Goal of the exercise
Give back, exactly as written, the lines from the beginning of the listing through the one that contains "Hf -1.826 -0.98 0.428".

Data under study
=== Section Start ===
Relaxed structures from a DFT study of the aqueous cleavage of the Hf-O bond of Hf(OH)2F-OHf(OH)3 (a cluster model of HfO2) by water; 3 further explicit waters, hydrolysis

They can include metastable forms and fragments. Learned potentials proposed many of the starting structures.

The reactants' complex (1 F, 13 H, 2 Hf and 10 O atoms, singlet), relaxed in B3LYP-D4 in a continuum of water:
26
pbc="F F F"
O 0.002 -2.341 0.132
Hf -1.826 -0.98 0.428
O -2.883 -2.383 -0.568
O -1.965 -1.768 2.284
O -0.268 0.464 0.897
Hf 1.769 1.003 0.275
O 0.992 3.208 0.294
O 0.904 1.047 -1.62
F 2.025 1.51 2.22
O -1.274 -0.26 -1.651
O -3.25 0.427 0.689
O 3.555 1.583 -0.317
O 2.191 -0.999 0.413
H 0.024 -2.865 -0.683
H -2.956 -2.504 -1.524
H -1.43 -2.515 2.585
H 0.694 3.58 1.141
H 1.441 1.13 -2.42
H -0.392 0.261 -1.735
H -1.298 -0.909 -2.37
H -0.494 0.917 1.725
H 0.305 3.43 -0.355
H 4.404 1.916 -0.618
H -4.19 0.302 0.501
H 3.012 -1.369 0.061
H 0.906 -1.884 0.214

The products' complex (1 F, 13 H, 2 Hf and 10 O atoms, singlet), relaxed in B3LYP-D4 in a continuum of water:
26
pbc="F F F"
O 1.524 -1.119 3.767
Hf 1.608 -0.322 1.912
O 3.463 0.286 2.054
O 0.739 1.5 1.583
O -0.502 -1.068 1.711
Hf -1.472 0.338 -2.012
O -1.666 -1.135 -0.532
O -1.676 -0.97 -3.527
F -0.674 1.845 -3.103
O 0.736 -0.059 -1.753
O 1.79 -1.442 0.204
O -3.357 1.029 -2.041
O -1.136 1.692 -0.205
H 0.758 -1.634 4.057
H 4.372 0.594 2.094
H 1.297 2.292 1.598
H -1.79 -2.054 -0.806
H -1.078 -1.69 -3.767
H 1.143 -0.614 -1.011
H 1.388 0.612 -2.006
H -1.152 -0.786 2.372
H -0.988 -1.096 0.794
H -3.677 1.94 -2.069
H 2.677 -1.713 -0.074
H -1.932 1.965 0.278
H -0.395 1.61 0.482

A reactant or product on its own (1 F, 5 H, 2 Hf and 6 O atoms, singlet), relaxed in B3LYP-D4 in a continuum of water:
14
pbc="F F F"
O 1.64 -1.171 -0.438
Hf 0.904 -0.185 1.151
O 0.661 -1.398 2.707
O 2.119 1.329 1.581
O -0.874 0.432 0.547
Hf -1.859 0.207 -1.135
O -0.525 -0.728 -2.261
O -2.336 1.966 -1.932
F -3.474 -0.909 -0.883
H 2.053 -2.045 -0.393
H 1.219 -1.439 3.496
H 1.9 2.271 1.595
H 0.303 -0.984 -1.795
H -1.731 2.655 -2.241
Relaxed structures: MoNiSi

In MoNiSi, every Mo atom was replaced by V, Nb or Ta. Each began in the structure of MoNiSi, and the atoms and the lattice relaxed within its symmetry.

MoNiSi (F-43m), spin-polarized, relaxed in LDA (VASP):
{"group": "F-43m", "cell": {"a": 5.503}, "sites": [["Mo", "4c", 0.25, 0.25, 0.25], ["Ni", "4a", 0, 0, 0], ["Si", "4d", 0.25, 0.25, 0.75]]}

VNiSi (F-43m), spin-polarized, relaxed in LDA (VASP):
{"group": "F-43m", "cell": {"a": 5.378}, "sites": [["Ni", "4a", 0, 0, 0], ["Si", "4d", 0.25, 0.25, 0.75], ["V", "4c", 0.25, 0.25, 0.25]]}

NbNiSi (F-43m), held on the lattice of MoNiSi, spin-polarized, relaxed in LDA (VASP):
{"group": "F-43m", "cell": {"a": 5.503}, "sites": [["Nb", "4c", 0.25, 0.25, 0.25], ["Ni", "4a", 0, 0, 0], ["Si", "4d", 0.25, 0.25, 0.75]]}

Relaxed crystal structures

Ag2Al2TeS3 (C2), relaxed in HSE06:
{"group": "C2", "cell": {"a": 12.061, "b": 5.832, "c": 6.031, "beta": 117.43}, "sites": [["Ag", "4c", 0.1371, 0, 0.8681], ["Al", "4c", 0.1323, 0.5416, 0.3982], ["Te", "2a", 0, 0.303, 0], ["S", "2b", 0, 0.7394, 0.5], ["S", "4c", 0.2497, 0.2848, 0.6984]]}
=== Section End ===
Written reply
Relaxed structures from a DFT study of the aqueous cleavage of the Hf-O bond of Hf(OH)2F-OHf(OH)3 (a cluster model of HfO2) by water; 3 further explicit waters, hydrolysis

They can include metastable forms and fragments. Learned potentials proposed many of the starting structures.

The reactants' complex (1 F, 13 H, 2 Hf and 10 O atoms, singlet), relaxed in B3LYP-D4 in a continuum of water:
26
pbc="F F F"
O 0.002 -2.341 0.132
Hf -1.826 -0.98 0.428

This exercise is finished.